Byrne’s frank about the fact that this will require a shift in political mindset: ‘When New Labour was started we were control freaks when actually we wanted to be change-agents, and that is the change of gear that we have to go through now’. He also criticises New Labour for making ‘a fetish of public service reform’ and forgetting to ‘tell a story about what were we reforming for’. But he is adamant that this doesn’t mean rowing back on reform, even if some people think that it’s a distraction in the current economic downturn. If anything, the new minister argues, Labour has got to ‘accelerate public service reform now because public expectations are going up at a time when public spending is flat’.
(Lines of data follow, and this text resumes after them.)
Computed values

[r2SCAN+rVV10] C₉H₁₄AgN₃O₅ (P1̄): Ag 4d orbital occupancy per atom = 9.8, occupied Ag 4d band center relative to the valence band maximum = -2.35 eV, C 2p orbital occupancy per atom = 2.7, occupied C 2p band center relative to the valence band maximum = -5.78 eV, O 2p orbital occupancy per atom = 4.6, occupied O 2p band center relative to the valence band maximum = -4.21 eV
[DFT (r2SCAN)] Cs₂PdCl₂F₄ (I4/mmm): Cs 5p orbital occupancy per atom = 6.0, occupied Cs 5p band center relative to the valence band maximum = -5.49 eV, Pd 4d orbital occupancy per atom = 7.8, occupied Pd 4d band center relative to the valence band maximum = -3.30 eV, Cl 3p orbital occupancy per atom = 5.4, occupied Cl 3p band center relative to the valence band maximum = -1.04 eV
[DFT (r2SCAN)] Eu₃Os₂O₁₀ (C2/m): Eu 5d orbital occupancy per atom = 1.0, barycentre of the filled part of the Eu 5d band referenced to the Fermi energy = -4.26 eV, Eu 4f orbital occupancy per atom = 6.4, barycentre of the filled part of the Eu 4f band referenced to the Fermi energy = -1.00 eV, Os 5d orbital occupancy per atom = 5.1, barycentre of the filled part of the Os 5d band referenced to the Fermi energy = -5.95 eV
[DFT (r2SCAN)] Ag5ZnAl (Cmcm): Ag 4d orbital occupancy per atom = 9.8, barycentre of the filled part of the Ag 4d band referenced to the Fermi energy = -5.14 eV, Zn 3d orbital occupancy per atom = 10, barycentre of the filled part of the Zn 3d band referenced to the Fermi energy = -7.63 eV, Al 3p orbital occupancy per atom = 2.8, barycentre of the filled part of the Al 3p band referenced to the Fermi energy = -3.22 eV
[DFT (r2SCAN)] CrCo₂Rh₉ (P4/mmm): Cr 3d orbital occupancy per atom = 4.9, barycentre of the filled part of the Cr 3d band referenced to the Fermi energy = -2.29 eV, Co 3d orbital occupancy per atom = 7.6, barycentre of the filled part of the Co 3d band referenced to the Fermi energy = -2.92 eV, Rh 4d orbital occupancy per atom = 8.2, barycentre of the filled part of the Rh 4d band referenced to the Fermi energy = -3.01 eV
[DFT (r2SCAN)] Ti13Rh8Al9 (R3m): Ti 3d orbital occupancy per atom = 2.9, barycentre of the filled part of the Ti 3d band referenced to the Fermi energy = -1.94 eV, Rh 4d orbital occupancy per atom = 8.3, barycentre of the filled part of the Rh 4d band referenced to the Fermi energy = -3.57 eV, Al 3p orbital occupancy per atom = 2.4, barycentre of the filled part of the Al 3p band referenced to the Fermi energy = -3.14 eV
[DFT (r2SCAN)] YbAgS₂ (I4₁/amd): Ag 4d orbital occupancy per atom = 9.8, barycentre of the filled part of the Ag 4d band referenced to the Fermi energy = -3.54 eV, Yb 5d orbital occupancy per atom = 1.9, Yb 4f orbital occupancy per atom = 13.3, barycentre of the filled part of the Yb 4f band referenced to the Fermi energy = -1.26 eV, S 3p orbital occupancy per atom = 4.7
[DFT (r2SCAN)] TiIrSi (Pnma): Ti 3d orbital occupancy per atom = 2.9, barycentre of the filled part of the Ti 3d band referenced to the Fermi energy = -2.14 eV, Ir 5d orbital occupancy per atom = 8.1, barycentre of the filled part of the Ir 5d band referenced to the Fermi energy = -3.85 eV, Si 3p orbital occupancy per atom = 3.0, barycentre of the filled part of the Si 3p band referenced to the Fermi energy = -4.38 eV
[r2SCAN+rVV10] C₄H₁₀N₂S (P2₁/c): C 2p orbital occupancy per atom = 2.8, occupied C 2p band center relative to the valence band maximum = -5.64 eV, H 1s orbital occupancy per atom = 0.6, occupied H 1s band center relative to the valence band maximum = -5.56 eV, N 2p orbital occupancy per atom = 3.3, occupied N 2p band center relative to the valence band maximum = -5.21 eV
[r2SCAN+U] Ca₃Y₉Al₁₈CrSiO₄₈ (P1): Si 3p orbital occupancy per atom = 0.9, occupied Si 3p band center relative to the valence band maximum = -4.19 eV, O 2p orbital occupancy per atom = 5.1, occupied O 2p band center relative to the valence band maximum = -2.03 eV
[DFT (r2SCAN)] Ba2Sr(BO3)2 (C2/m): Ba 5p orbital occupancy per atom = 5.9, occupied Ba 5p band center relative to the valence band maximum = -10.77 eV, B 2p orbital occupancy per atom = 1.1, occupied B 2p band center relative to the valence band maximum = -3.78 eV, O 2p orbital occupancy per atom = 5.1, occupied O 2p band center relative to the valence band maximum = -2.13 eV
[DFT (r2SCAN)] ordered Sn₀.₇₅Ge₀.₂₅ (P4̄m2): Sn 5s orbital occupancy per atom = 1.3, barycentre of the filled part of the Sn 5s band referenced to the Fermi energy = -7.84 eV, Sn 5p orbital occupancy per atom = 2.6, barycentre of the filled part of the Sn 5p band referenced to the Fermi energy = -3.11 eV, Ge 4s orbital occupancy per atom = 1.4, barycentre of the filled part of the Ge 4s band referenced to the Fermi energy = -9.01 eV
[DFT (r2SCAN)] Ti₁₅Si₉C (P6₃mc): Ti 3d orbital occupancy per atom = 3.0, barycentre of the filled part of the Ti 3d band referenced to the Fermi energy = -1.72 eV, Si 3p orbital occupancy per atom = 3.2, barycentre of the filled part of the Si 3p band referenced to the Fermi energy = -3.00 eV, C 2p orbital occupancy per atom = 3.4, barycentre of the filled part of the C 2p band referenced to the Fermi energy = -3.25 eV
[r2SCAN+rVV10] Ac₂NTeF (I4̄m2): Te 5s orbital occupancy per atom = 1.6, occupied Te 5s band center relative to the valence band maximum = -10.33 eV, Te 5p orbital occupancy per atom = 4.5, occupied Te 5p band center relative to the valence band maximum = -1.99 eV, F 2p orbital occupancy per atom = 5.2, occupied F 2p band center relative to the valence band maximum = -7.22 eV
[DFT (r2SCAN)] Cu₃Te₄ (C2/m): Cu 3d orbital occupancy per atom = 9.7, barycentre of the filled part of the Cu 3d band referenced to the Fermi energy = -3.21 eV, Te 5s orbital occupancy per atom = 1.9, barycentre of the filled part of the Te 5s band referenced to the Fermi energy = -11.62 eV, Te 5p orbital occupancy per atom = 4.4, barycentre of the filled part of the Te 5p band referenced to the Fermi energy = -3.40 eV
[DFT (r2SCAN)] BaIrP (Cmce): Ba 5p orbital occupancy per atom = 6.0, barycentre of the filled part of the Ba 5p band referenced to the Fermi energy = -13.91 eV, Ir 5d orbital occupancy per atom = 8.2, barycentre of the filled part of the Ir 5d band referenced to the Fermi energy = -3.27 eV, P 3p orbital occupancy per atom = 3.9, barycentre of the filled part of the P 3p band referenced to the Fermi energy = -4.22 eV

If this is to be a success, however, Labour needs to put forward an argument about ‘the kind of economy we’re trying to create and the kind of society that we believe in’. And Byrne believes this will require Labour to restate the case for the role of government: ‘We have to take on the Tory argument about the need for government’ and say ‘you don’t need big government to have a strong state, but you need a strong state if you want a richer country and a fairer society.’ And he believes there is no time better than the current to prove that the state is key: ‘There is now this pretty widely-shared international consensus that we’ve helped lead among parties of the left and the right, among economists of the left and the right, that government has to act and invest now.’ But ‘the only modern party outside that consensus is David Cameron’s Conservative party’ who have ‘reverted to type’ and seem to ‘operate on feedback from focus groups rather than economists’.

The minister does stress that the government must deliver its ‘ambitious programme of efficiencies’ set out in the pre-budget report, however, if Labour is to counter the Tories’ charge of financial irresponsibility. He says: ‘I don’t think we want to make a fetish of cuts – they’re not a badge of honour – but we have got to be serious about tightening our belt in a downturn and putting public money where it makes the most difference, which is on the frontline.’ He concedes, too, that if ‘you believe, as I do, that we want a smaller centre that acts strategically, then further efficiencies are probably needed’.

As the new cabinet ‘enforcer’ Byrne has been leading Labour’s recent strategy on putting fairness at the heart of every government message. As one of his first responsibilities he launched a white paper on social mobility in January which called for a renewed emphasis on early years provision to boost child development in the poorest communities. He admits that his own social mobility ‘from Harlow to Harvard’ was down to the luck of having ‘parents who loved me, who pushed me and who picked me up when I got things wrong’. But he recognises that ‘not everybody gets dealt those kind of cards’. He rues the fact that ‘despite all of the huge economic and social and political changes since I was born in 1970, social mobility for people born in that year hasn’t changed’.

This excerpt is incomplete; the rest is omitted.